When these two technologies are used together, operators gain cause-and-effect visibility in real time. They can see how changes in slag composition impact steel quality heat by heat. Potential problems, such as insufficient desulfurization, excessive refractory wear, or forming non-metallic inclusions, can be detected and corrected before they affect the steel.

From a manufacturing perspective, the combination of steel and slag analysis creates a closed-loop process control system that previously required hours or even days of lab work. Operators can now make adjustments in situ, with confidence that they are improving both quality and efficiency.


Challenges in Implementation

Introducing new technology into a steel lab is not simply a matter of installing a device. Adoption requires careful planning and training.

Operators trust established routines, and new equipment must prove itself. Laser OES readings must integrate seamlessly with software, sampling routines, and reporting standards. Engineers and lab staff must develop confidence in the new technology, learning to rely on the slag readings just as much as the traditional spark OES measurements for steel.

Where adoption is smooth, however, the benefits are immediate and tangible. Modern melt shops that integrate laser slag analysis with steel OES see measurable improvements in process control, quality, and efficiency.

 


Benefits in the Melt Shop

The advantages of combining slag and steel analysis are clear:

  • Faster process corrections – Operators can respond in real time to deviations, adjusting slag composition, flux, or oxygen injection as needed.
  • Reduced refractory and electrode wear – Early warnings allow preventive measures before damage occurs.
  • Fewer non-metallic inclusions – Predictive insight enables operators to prevent defects before they form.
  • Improved yield and energy efficiency – Optimized chemistry reduces scrap, lowers energy consumption, and increases consistency.

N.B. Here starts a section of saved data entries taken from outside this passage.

Calculated properties

At the r²SCAN+rVV10 level, the (001) facet of CH3NH3AsO2·H2O in P21, no. 4 (outermost layer H (out of 3 H), subsurface O, from the bulk band edges) shows a valence band maximum below the vacuum level of 5.45 eV. At the HSE level, the (001) facet of K2HgCl4·H2O in Pbam, no. 55 (outermost layer 2 H, subsurface 2 Cl, from the bulk band edges) shows a valence band maximum below the vacuum level of 7.44 eV. At the r²SCAN+rVV10 level, the (010) facet of ordered SrTe0.75S0.25 in P2/c, no. 13 (outermost layer 2 Te, subsurface 2 Sr, from the bulk band edges) shows a valence band maximum below the vacuum level of 4.88 eV. At the r²SCAN level, the (103) facet of ordered BeSe0.5S0.5 in I-42d, no. 122 (outermost layer a half-occupied layer of Be, subsurface Se, from the bulk band edges) shows a valence band maximum below the vacuum level of 6.46 eV. At the HSE level, the (101) surface of AgPb4O4Cl in P4/n (ending in Pb over Pb, from the bulk band edges) shows a valence band maximum below the vacuum level of 5.26 eV. According to r²SCAN, the (011) facet of In(SeO3)(OH) in P-1, no. 2 (outermost layer SeO (out of SeO2), subsurface O, O (out of SeO2) and InO, from the bulk band edges) has a valence band maximum below the vacuum level of 7.23 eV. At the HSE level, the (010) facet of CuAlSeS in Cc, no. 9 (outermost layer Cu, subsurface AlSeS, from the bulk band edges) shows a valence band maximum below the vacuum level of 6.18 eV. According to HSE, the (0001) surface of CrSiTe3 in R-3 (ending in 3 Te over Si, from the bulk band edges) has a valence band maximum below the vacuum level of 5.43 eV. According to r²SCAN, the (110) facet of Mg2CdZnS4 in I-42m, no. 121 (outermost layer S, subsurface 2 Mg, from the bulk band edges) has a valence band maximum below the vacuum level of 6.35 eV. At the HSE level, the (111) facet of thortveitite-type manganese(II) pyrovanadate (outermost layer O, subsurface O, from the bulk band edges) shows a valence band maximum below the vacuum level of 7.24 eV. Experimentally, Mn2V2O7 (phase not stated) has an ionisation energy of 5.5 eV (film, UPS). According to r²SCAN+rVV10, the (-111) facet of C13H13AgN4O3S in P-1, no. 2 (outermost layer a half-occupied layer of H, subsurface CH, from the bulk band edges) has a valence band maximum below the vacuum level of 5.38 eV. At the HSE level, the (20-1) facet of Ag3P11 in Cm, no. 8 (outermost layer 2 P, subsurface P and Ag, from the bulk band edges) shows a valence band maximum below the vacuum level of 5.32 eV. According to HSE, the (010) facet of NaSc(HPO4)2 in Cc, no. 9 (outermost layer HO, subsurface 2 O, O, H, a half-occupied layer of P, PO, O and HO, from the bulk band edges) has a valence band maximum below the vacuum level of 8.66 eV. According to HSE, the (101) facet of Ba2YFe3O8 in P4/mmm, no. 123 (outermost layer a half-occupied layer of O, subsurface O and BaFe, from the bulk band edges) has a valence band maximum below the vacuum level of 4.51 eV. At the r²SCAN level, the (010) surface of BaPbSi2O6 in Cmcm (ending in Ba over 4 O, from the bulk band edges) shows a valence band maximum below the vacuum level of 4.70 eV. According to r²SCAN+rVV10, the (001) surface of AlPS4 in P-42c (ending in 2 S over AlP, from the bulk band edges) has a valence band maximum below the vacuum level of 6.43 eV.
Ca2Cu3 [Immm] was studied in r2SCAN, where its bare Drude plasma energy equals 4.94 eV, its minimum Drude plasma frequency over polarization directions equals 4.02 eV, its lowest plasmon excitation energy equals 9.24 eV, its plasmonic figure of merit −ε′/ε″ at 633 nm equals 1.1, its fraction of incident sunlight absorbed by an opaque specimen equals 32 % and its light transmittance τ_v of a 10 nm layer equals 44 %.

Ga4GeSe7 [Pc] was studied in r2SCAN+rVV10 shifted to the HSE06 gap, where its refractive index at 589 nm for light polarized along b equals 2.80, its index of refraction at 5° to the a-axis for a wavelength of 589 nm equals 2.81 and its refractive index n for 589 nm light polarised almost normal to the a–b plane equals 2.93.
At the SCAN+rVV10 level, the (010) surface of KNaC2 (space group Pnma) (5.4 Å film) shows a calculated lowest direct bandgap of 3.665 eV.
At the HSE06 level, a (110) thin film of Pb3SnSe4 (~12 Å thick ({100} of the parent cubic lattice)) shows a calculated lowest direct bandgap of 1.158 eV.
According to LDA, Hf3ZrS8 (space group R-3m) has a calculated lowest direct bandgap of 0.855 eV.
According to r2SCAN, Pb4SnSe2Te3 (space group Imm2) has a calculated lowest direct bandgap of 0.591 eV.
According to PBEsol, the (010) surface of RbBr2Cl (space group Cm) (7.7 Å film) has a calculated lowest direct bandgap of 1.899 eV.
According to HSE06, IrPTe (space group Pmn2_1) has a calculated lowest direct bandgap of 1.869 eV.
According to r2SCAN+rVV10, Na3LaCl6 (space group R-3) has a calculated lowest direct bandgap of 5.229 eV.
At the TASK level, FeSeS (space group P2_13) (remark: doubtful: the result may owe much to the strain of another method's geometry) shows a calculated lowest direct bandgap of 1.240 eV.
At the LDA level, AsP5 (space group Cm) shows a calculated lowest direct bandgap of 0.296 eV.
According to HSEsol, an atomically thin sheet of BiInSb2Se6 (space group Cm) (number of layers: 1) has a calculated lowest direct bandgap of 1.584 eV and a hole effective mass (harmonic mean over directions) of 0.751 m0.
At the PBEsol level, the (11-20) facet of SnGe4S3Te2 (space group R3m) (film thickness 4.0 Å) shows a calculated lowest direct bandgap of 1.045 eV.
At the HSE06 level, the (0 0 1) facet of RbO4I (space group I4_1/a) (film thickness 6.5 Å) shows a calculated lowest direct bandgap of 4.943 eV.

DFT results

Formula	Space group	Method	Average DOS within approximately ±0.4 eV of the Fermi level [states/eV per atom]	DOS spin polarization near E_F [%]	Largest local spin magnetic moment μ_spin [μ_B]
MnZnSnSe4	Imma	DFT-PBEsol	0.424	19.74	3.450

## PbS (lead sulphide) (Cmcm), lattice parameters set to SnS values
r2SCAN+rVV10 results
electron effective mass m*: 0.20 m_0
experiment: unstrained PbS (Fm-3m): electron mass 0.1 m_e

## ZrSSe (P3m1)
LDA results
electron effective mass m*: 0.49 m_0

## Zn$_4$CdSnO$_6$ (Cm)
PBE results
remark: doubtful: the gap is so narrow that the bands may be inverted
electron effective mass m*: 0.46 m_0

## Na2PNO6 (Pm)
vdW-DF-cx results
remark: doubtful
electron effective mass m*: 1.08 m_0

## TiAl$_2$BaO$_6$ (I$\bar{4}$2m)
RPBE results
electron effective mass m*: 1.65 m_0

## γ-Zn3P2O8 (P21/c), +1% uniaxial strain along [010]
LDA results
electron effective mass m*: 0.42 m_0

## InGa2P3 (Cmc21), +2% uniaxial strain along [100], other dimensions held
PBE results
electron effective mass m*: 0.08 m_0

## ScTaO$_4$ (scandium orthotantalate) (P$\bar{4}$m2), lattice parameters set to VTaO$_4$ values
PW91 results
remark: doubtful
electron effective mass m*: 0.65 m_0

## PbSnO$_3$ (Amm2), (001) biaxial strain, ε = -1.2%
PBEsol results
electron effective mass m*: 0.27 m_0

## GaScO$_3$ (Pm$\bar{3}$m)
PBEsol results
electron effective mass m*: 0.66 m_0

## AsAl$_2$BN$_4$ (Pm), (001) biaxial strain, ε = +1.5%
WC results
electron effective mass m*: 0.94 m_0

## cubic calcium titanium oxide
MS2 results
electron effective mass m*: 0.58 m_0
{"formula": "4H-SiC", "case": "vacant silicon site, 4H polytype, charge -3, spin 1/2, on the quasi-cubic site of Si, about Cs symmetry, nucleus: C with 4 Si at 1.88 to 1.90 Å, 2.99 Å from the atom with the most spin, mean of 2 alike", "xc": "PBEsol on HSE06 geometries", "remark": "a mean over unlike nuclei or directions", "¹³C isotropic hyperfine parameter a_iso [MHz]": 3.49, "dipolar ¹³C hyperfine coupling constant T (A∥ = a_iso + 2T) [MHz]": 1.17, "net unpaired spin inside the atomic Voronoi polyhedron [electrons]": 0.008}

{"compound": "Ru₇IrSi₈", "space_group": "Fmmm", "method": "r2SCAN", "lattice constant a [Å]": 5.843, "b-axis length [Å]": 8.258, "c [Å]": 16.55}
{"compound": "CaMg₅P₄", "space_group": "P3̄m1", "system": "V_Mg⁰ center (site 1 of 3), calculated in a cell of 40 atoms", "method": "r2SCAN", "mean radial displacement of the defect's first coordination shell (positive outward) [Å]": 0.083, "maximum displacement of a host atom from its unrelaxed position [Å]": 0.174}
{"compound": "AgZnGa (100) surface", "space_group": "I4mm", "system": "12.1 Å thin film", "method": "HSE06", "remark": "doubtful: it includes the strain energy of another functional's geometry", "E_surf [J m⁻²]": 0.74}
{"compound": "BaPt₂GeBi (010) surface", "space_group": "P2₁/m", "system": "7.0 Å thin film", "method": "PBEsol", "E_surf [J m⁻²]": 0.75}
compound  case  method  remark  result
wurtzite AlN with Sc on 16.7% of the cation sites, with the dopants filling whole columns along c  stress-free, Al40Sc8N48 cell  HSE06 on r²SCAN+rVV10 geometries  this method missed its lab check  calculated band gap (counting any defect levels) 4.89 eV
charge-compensated Y-doped tetragonal Hf0.5Zr0.5O2 (P42/nmc) with Y on 6.25% of cation sites and vacancies on 1.56% of O sites  coherent with the (001) plane of the polar phase at -3% biaxial strain, in its own most stable orientation, one SQS supercell (Hf15Zr15Y2O63)  DFT (PBEsol)  not checked against measurements  calculated band gap (counting any defect levels) 4.02 eV
Ti-doped polar orthorhombic Hf0.5Zr0.5O2 (Pca2₁) with Ti on 12.5% of cation sites  zero external stress, one special quasi-random Hf14Zr14Ti4O64 cell, domain-wall-free switching with interchange of the spacer and polar layers  HSE06 on r²SCAN+rVV10 geometries  another path to the same state is lower  calculated band gap (at the transition state) 5.02 eV
Ga-doped layered hexagonal Al0.75Sc0.25N (8.33% of cation sites, layers held flat)  +2% biaxial strain relative to the wurtzite phase's (0001) plane, one Al32Sc12Ga4N48 SQS cell  r²SCAN+rVV10  the same calculation in HSE06 missed its lab check  calculated band gap (counting any defect levels) 2.13 eV
layered hexagonal (held flat) GaN with Be on 8.33% of the cation sites and O on 8.33% of the anion sites  stress-free, one quasi-random Ga44Be4N44O4 cell  DFT-LDA  the same calculation in HSE06 missed its lab check  calculated band gap (counting any defect levels) 1.79 eV
Mg-doped layered hexagonal ZnO (33.3% of cation sites, layers held flat)  +1% biaxial strain relative to the wurtzite phase's (0001) plane, one Zn32Mg16O48 SQS cell  HSE06 on r²SCAN+rVV10 geometries  this method missed its lab check  calculated band gap (counting any defect levels) 3.74 eV
8-formula-unit perovskite SrHfO3 cell containing 2 Sc in place of Hf and 1 vacant O site  cell relaxed to zero stress, most favorable configuration found, in space group Pm  HSE06 on r²SCAN+rVV10 geometries  not checked against measurements  calculated band gap 4.55 eV
SrTiO3 in the perovskite structure with 1 Y and 1 Al substituting for Sr and Ti, respectively, per 8 f.u.  one SQS realization, zero-stress geometry, s.g. P1  DD-PBE0 on r²SCAN+rVV10 geometries  not checked against measurements  calculated band gap 3.67 eV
Calculated properties

According to DFT-r2SCAN, C diffusion along the Σ3(111)[11̄0] symmetric tilt GB in fcc Rh (remark: this method missed its lab check) has an energy barrier for interstitial carbon migration parallel to [11̄0] of 1.38 eV and an energy barrier for interstitial carbon migration parallel to [112̄] of 1.38 eV.
At the RPBE level, C diffusion along the bcc W Σ3[11̄0](112) STGB (remark: the same calculation in r2SCAN missed its lab check) shows an energy barrier for interstitial carbon migration parallel to [11̄0] of 2.32 eV and an energy barrier for interstitial carbon migration parallel to [111̄] of 2.54 eV.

This combination transforms decision-making in the melt shop. Instead of reacting to issues after the fact, operators can proactively maintain steel quality, improve equipment lifetime, and increase overall efficiency.


Adoption in China – Real-World Proof

After successful integration in Slovenia, Italy, Germany, Turkey, and the USA, laser OES slag analysis is now in daily use in China.

Labs report real-time feedback on every heat, enabling faster and more confident decision-making. Operators can adjust processes based on immediate slag readings while complementing spark OES steel analysis. The side-by-side setup provides clear operational proof that laser OES is fast, reliable, and trustworthy.

Our colleague Alexandra recently commissioned a second QLX9 device at another Chinese steel mill. This demonstrates how quickly teams adopt new technology once they see its benefits. Adoption in China highlights the contrast with other regions where cultural resistance and established routines can slow implementation.

The Chinese experience shows that once operators see that laser OES provides accurate, actionable information, integration into daily practice becomes rapid and smooth.


Top 3 Insights When Slag and Steel Analysis Work Together

  1. Process deviations are visible immediately – Operators can act on desulfurization or inclusion risks in real time.
  2. Equipment protection becomes proactive – Refractory and electrode wear can be addressed before problems escalate.
  3. Quality control moves from reactive to predictive – Scrap decreases, consistency improves, and operator confidence grows.

Conclusion – Better Together

Fast slag analysis alone is powerful. But when combined with state-of-the-art steel OES, it becomes the ultimate tool for modern melt shops.

By providing rapid, reliable insights on both slag and steel, lab managers and operators can see the full picture, act decisively, and optimize every heat.

The adoption in China and around the world proves it: when technology works hand-in-hand with skilled operators, the results are immediate, measurable, and game-changing.